Karl Rove, the White House’s man assigned to winning the fall elections for the Republicans, says that the way to do it is to brag on how well the President has handled that illusive struggle called the "war against terrorism." The Democrats seem ready to concede the point; they’re saying it’s everything else Mr. Bush and his oil-soaked administration have screwed up.

What are the outward signs of Mr. Bush’s competence as a war leader? Victory? Hardly. This is a strange war. Mr. Bush and other officials put the emphasis on the war’s duration. We hear more about how long it’s going to be than about winning it. During the Vietnam War, the nation agonized over winning or losing. In the Second World War, there was V.E. Day, which stood for "Victory in Europe" Day, and V.J. Day, which stood for the same in Japan. So what about Victory over Terrorism Day? The way they talk, V.T. Day will never come.

Mr. Bush is practically promising there will be no victory, because this is a different kind of war. The subtext is that he thinks it’s unwinnable. Certainly his war aims are vague. Sometimes he does his Osama-dead-or-alive schtick, and sometimes the robot who does the White House press briefings says that capturing Mr. bin Laden or killing him isn’t important in the war against terrorism.
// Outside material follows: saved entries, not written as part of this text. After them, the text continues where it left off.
{"formula": "orthorhombic NiSi", "case": "F hopping between interstitial positions", "xc": "r²SCAN", "ΔE_m ([0 1 0] direction) [eV]": 0.66, "upper bound to the energy barrier for migration in three dimensions [eV]": 0.82}
{"formula": "Si", "case": "vacancy-assisted diffusion of substitutional Sn on Si sites, neutral charge state", "xc": "CCSD(T) embedded in RPA+", "remark": "In r2SCAN, at the lowest form, the triplet lies only +0.04 eV from the closed shell before it relaxes, and it has a path only in the smaller cell; The program warned of gap_may_close; The program warned of embedding_orbital_count_uncertain and gap_may_close; this method missed its lab check", "three-dimensional diffusion barrier [eV]": 1.51}
{"formula": "rock-salt RbI", "case": "V_{I} migration, 1+ charge state", "xc": "r²SCAN", "migration barrier for a nearest-neighbor hop of 5.23 Å [eV]": 0.62}
{"formula": "Al2O3", "case": "H migration by the interstitial mechanism, corundum, charge +1", "xc": "RPA+ on r2SCAN's orbitals", "remark": "this method missed its lab check", "three-dimensional diffusion barrier [eV]": 0.90}
{"formula": "garnet Al5Y3O12", "case": "Ca hopping between interstitial positions, 2+ charge state", "xc": "r²SCAN", "three-dimensional migration energy [eV]": 1.13}
{"formula": "C", "case": "Al migration by the interstitial mechanism, diamond-cubic, charge +1", "xc": "RPA+ on r2SCAN's orbitals", "three-dimensional diffusion barrier [eV]": 0.49}
{"formula": "CdTe", "case": "B hopping between interstitial positions, 3+ charge state", "xc": "r²SCAN", "three-dimensional migration energy [eV]": 1.03}
{"formula": "InP", "case": "Ru hopping between interstitial positions, 1+ charge state, unpaired electrons: 3", "xc": "r²SCAN", "remark": "The search reached its limit of time before it had tried every likely hop, so a lower path is likelier than usual", "three-dimensional diffusion barrier [eV]": 0.57}
{"formula": "ordered zinc-blende GaInAs2", "case": "Mn hopping between interstitial positions, 2+ charge state, unpaired electrons: 5", "xc": "HSE", "(0 0 1) in-plane migration barrier [eV]": 0.79}
{"formula": "MoS2", "sg": "P63/mmc", "case": "Ni migration by the interstitial mechanism, bulk 2H, charge 0", "xc": "HSE", "energy barrier for migration within the (0 0 1) plane [eV]": 1.18}
{"formula": "monoclinic HfO2", "case": "vacancy-assisted diffusion of substitutional N on O sites, 1+ charge state", "xc": "RPA+ on r2SCAN's orbitals", "remark": "this method missed its lab check", "barrier height for migration in the [1 -1 0] direction [eV]": 2.35}
{"formula": "ZnSe", "case": "As hopping between interstitial positions, 1+ charge state", "xc": "RPA+ on r2SCAN's orbitals", "remark": "this method missed its lab check", "three-dimensional diffusion barrier [eV]": 0.72}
{"formula": "H5MgRh2", "sg": "P4/mmm", "xc": "DFT-r2SCAN", "density [g/cm³]": 5.52, "cohesive energy [eV/atom]": 3.23, "states at Fermi level [per eV per atom]": 0.17}
{"formula": "AgNa5O4", "sg": "Cmcm", "xc": "DFT-PBE", "density [g/cm³]": 3.00, "energy above competing phases [meV/atom]": 146, "cohesive energy [eV/atom]": 2.96, "states at Fermi level [per eV per atom]": 0.49}
{"formula": "AlH6KMg", "sg": "I4/mmm", "xc": "DFT-PBEsol", "density [g/cm³]": 1.53}
{"formula": "STa7WZr", "sg": "P4/nmm", "case": "no spin", "xc": "DFT-PBE", "density [g/cm³]": 14.28, "cohesive energy [eV/atom]": 7.72, "states at Fermi level [per eV per atom]": 1.05}
{"formula": "hexagonal Ge3Nb5", "xc": "DFT-r2SCAN", "density [g/cm³]": 8.37, "cohesive energy [eV/atom]": 5.95, "states at Fermi level [per eV per atom]": 0.54, "measured": "Ge3Nb5 (W5Si3 type, I4/mcm): density 8.55 g/cm³ (X-ray density)"}
{"formula": "B5BeGdMo2", "sg": "P63/mmc", "xc": "DFT-r2SCAN", "density [g/cm³]": 7.68, "energy above competing phases [meV/atom]": 91, "cohesive energy [eV/atom]": 6.02, "states at Fermi level [per eV per atom]": 0.27}
{"formula": "Cl2HKV", "sg": "Cmcm", "xc": "r2SCAN+rVV10", "density [g/cm³]": 2.64, "energy above competing phases [meV/atom]": 85, "cohesive energy [eV/atom]": 3.63}
{"formula": "Ba4Hg5O8I2", "sg": "C2/m", "xc": "DFT-r2SCAN", "density [g/cm³]": 6.85, "energy above competing phases [meV/atom]": 46, "cohesive energy [eV/atom]": 3.43}
{"formula": "FeO4RbSi", "sg": "Cm", "xc": "DFT-PBE", "density [g/cm³]": 3.09, "cohesive energy [eV/atom]": 5.32}
{"formula": "LiAl2SbO6", "sg": "Pmn21", "xc": "DFT-r2SCAN", "density [g/cm³]": 4.79, "energy above competing phases [meV/atom]": 56, "cohesive energy [eV/atom]": 5.37}
{"formula": "CrGeO4", "sg": "I41md", "xc": "r2SCAN+U", "density [g/cm³]": 5.56, "states at Fermi level [per eV per atom]": 0.039}
{"formula": "CoCrRb2S4", "sg": "C2", "xc": "DFT-r2SCAN", "density [g/cm³]": 3.19, "energy above competing phases [meV/atom]": 2, "cohesive energy [eV/atom]": 3.72}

{"formula": "PbSiN2", "sg": "P3m1", "xc": "MACE-MPA-0+D3(BJ) (machine-learned potential)", "remark": "doubtful: the cell is unstable against strain in DFT", "C11 [GPa]": 191.9, "C12 [GPa]": 70.54, "C13 [GPa]": 7.05, "C33 [GPa]": 19.71, "C44 [GPa]": -2.19}
{"formula": "hcp zirconium", "xc": "GGA-PBE", "remark": "without LO-TO splitting", "highest Γ-point phonon frequency [cm⁻¹]": 150}
{"formula": "rhombohedral Sc2CN", "sg": "R-3m", "xc": "GGA-PBE", "lattice parameter along the a axis [Å]": 3.207, "lattice constant c [Å]": 16.38, "mass density [g/cm^3]": 3.959, "mean nearest-neighbour distance [Å]": 2.281}
{"formula": "cubic Pb2RuLi", "sg": "Fm-3m", "xc": "GGA-PBEsol", "Debye temperature from elastic wave velocities [K]": 156.5}
{"formula": "zinc-blende AlAs", "sg": "F-43m", "xc": "LAK", "volume [Å³/atom]": 24, "measured": "volume 22.67 Å³/atom (diffraction)"}
{"formula": "hexagonal RhTi", "sg": "P-6m2", "xc": "WC", "mean density of states in a window of roughly ±0.2 eV centred on E_F [states/eV per atom]": 1.447, "average Fermi velocity [10⁵ m/s]": 2.672}
{"formula": "hexagonal CuNi", "sg": "P-6m2", "xc": "DFT-LDA", "average Fermi velocity [10⁵ m/s]": 3.639}
{"formula": "trigonal CdCrSTe", "sg": "P3m1", "xc": "GGA-PBE", "total magnetic moment per atom [Bohr magnetons per atom]": 0.9}
{"formula": "tetragonal HZO", "sg": "P-4m2", "xc": "HSE06@PBE", "calculated VBM–CBM gap [eV]": 6.3}
{"formula": "beta-Si3N4", "sg": "P63/m", "case": "+1% biaxial strain in the (10-10) plane", "xc": "SevenNet-0+D3(BJ) (machine-learned potential)", "volume [Å³/atom]": 11, "measured": "unstrained Si3N4 (P63/m): volume 10.39 Å³/atom (150 K, diffraction)"}
{"formula": "La3FeAl2O9", "sg": "P4/mmm", "case": "at 12 GPa", "xc": "DFT-LDA", "remark": "doubtful: the k-mesh, or the interpolation on it, may be too coarse", "highest spin moment of any atom [Bohr magnetons]": 2.251}
{"formula": "W6Mo", "sg": "Fmmm", "xc": "GFN1-xTB (tight binding)", "G_Hill [GPa]": 124.3, "polycrystalline Young's modulus (Hill) [GPa]": 318.8, "Poisson's ratio ν_H in the Hill approximation": 0.282, "v_L (polycrystal) [km/s]": 4.988, "v_t (polycrystal) [km/s]": 2.749, "Debye temperature from elastic wave velocities [K]": 352.8}
{"formula": "monoclinic AlIn2As3", "sg": "Pm", "case": "under uniaxial strain of +2.4% in the [100] direction, other dimensions fixed", "xc": "r²SCAN", "electron effective mass [m0]": 0.05}
{"formula": "Mo3S4Te2", "case": "2D sheet, uniaxial Δa/a_0 = -0.8%, with a the shortest lattice vector", "xc": "GGA-PBEsol", "remark": "doubtful", "ionization potential [eV]": 4.9}
{"formula": "InAl3PAs3", "sg": "Pm", "xc": "GGA-PBEsol", "hole effective mass (harmonic mean over directions) [m0]": 0.230}
{"formula": "rhombohedral FeBi2LaO6", "sg": "R3", "case": "at 5 GPa", "xc": "LAK", "highest spin moment of any atom [Bohr magnetons]": 4.114}
{"formula": "hexagonal VMoS4", "sg": "P-6m2", "xc": "PBE+D3(BJ)", "lattice parameter along the a axis [Å]": 3.147, "lattice constant c [Å]": 11.82, "mass density [g/cm^3]": 4.505, "mean nearest-neighbour distance [Å]": 2.372}
{"formula": "hexagonal AgBSi", "sg": "P63/mmc", "xc": "GGA-PBEsol", "volume [Å³/atom]": 14}
{"formula": "HfWRu2", "sg": "Pmmm", "xc": "SevenNet-l3i5 (machine-learned potential)", "volume [Å³/atom]": 16}
{"formula": "WS2", "sg": "P63/mmc", "case": "-2% biaxial strain in the (0001) plane", "xc": "GGA-PBE", "calculated min. direct gap [eV]": 2.141, "measured": "unstrained WS2 (P63/mmc): smallest direct gap 1.97 eV (spectroscopic ellipsometry)"}
{"formula": "tetragonal La3Si2", "sg": "P4/mbm", "case": "at 2 GPa", "xc": "SevenNet-l3i5 (machine-learned potential)", "volume [Å³/atom]": 27}
{"formula": "tetragonal Bi2SnSr", "sg": "I4/mmm", "case": "uniaxially strained by +1.6% along [110]", "xc": "GGA-PBE", "volume [Å³/atom]": 32}
{"formula": "Ta2W3MoN6", "sg": "P3m1", "case": "+3% biaxial strain in the (11-20) plane", "xc": "PET-OMat-S (machine-learned potential)", "volume [Å³/atom]": 13}
{"formula": "cubic Bi4Co3Nd3", "sg": "I-43d", "xc": "GGA-PBE", "lattice parameter along the a axis [Å]": 9.892}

Over at the Pentagon, Don Rumsfeld peddles a line about our fighting invisible battles we’ll never hear about because it’s a new kind of war which will go on for a long, long time and we may never know if we’ve won it. In the meantime, dial up the volume on "God Bless America" and hand out fresh flags for everybody’s car aerials–the old ones are getting tatty.

As time passes, the "war" looks more like a gimmick to keep certain politicians in office than it does a struggle against a named and definable enemy. The White House line on the–ahem! cough-cough!–victory in Afghanistan is that we got a lot of Al Qaeda videos and dusty computer floppies of uncertain value. On certain days when they’re playing us these scratchy Osama tapes, the war resembles a raid on the Blockbuster store in Kabul.

Ah, but there are other trophies of our grand victory. There’s that guy from California who decided at age 16 to become a Muslim and wound up fighting for the Taliban. We got him, the little traitor–don’t think we won’t fry his ass. It may not be Austerlitz or Malplaquet or any of the great military victories in history, but Mr. Bush’s forces did capture those guys they put in the orange suits and sent off to Guantánamo Bay, where we can show Fidel Castro the humane way to lock people up.

It follows that the namby-pambies would attack Mr. Bush’s treatment of his prisoners. The namby-pambies can’t understand that these guys are not white men, so it’s O.K. They are off-white men, which is Arab, and the rules don’t apply to them. Maybe they’re terrorists, or maybe they’re "unlawful combatants." When we went to war against them, they didn’t apply to the U.N.’s War Certification Office, where they issue licenses to make it jake to fight us. You do not want to be fighting the U.S. of A. without permission, a stamped permit and, incidentally, a proper uniform–unless, of course, you believe orange is a flattering color.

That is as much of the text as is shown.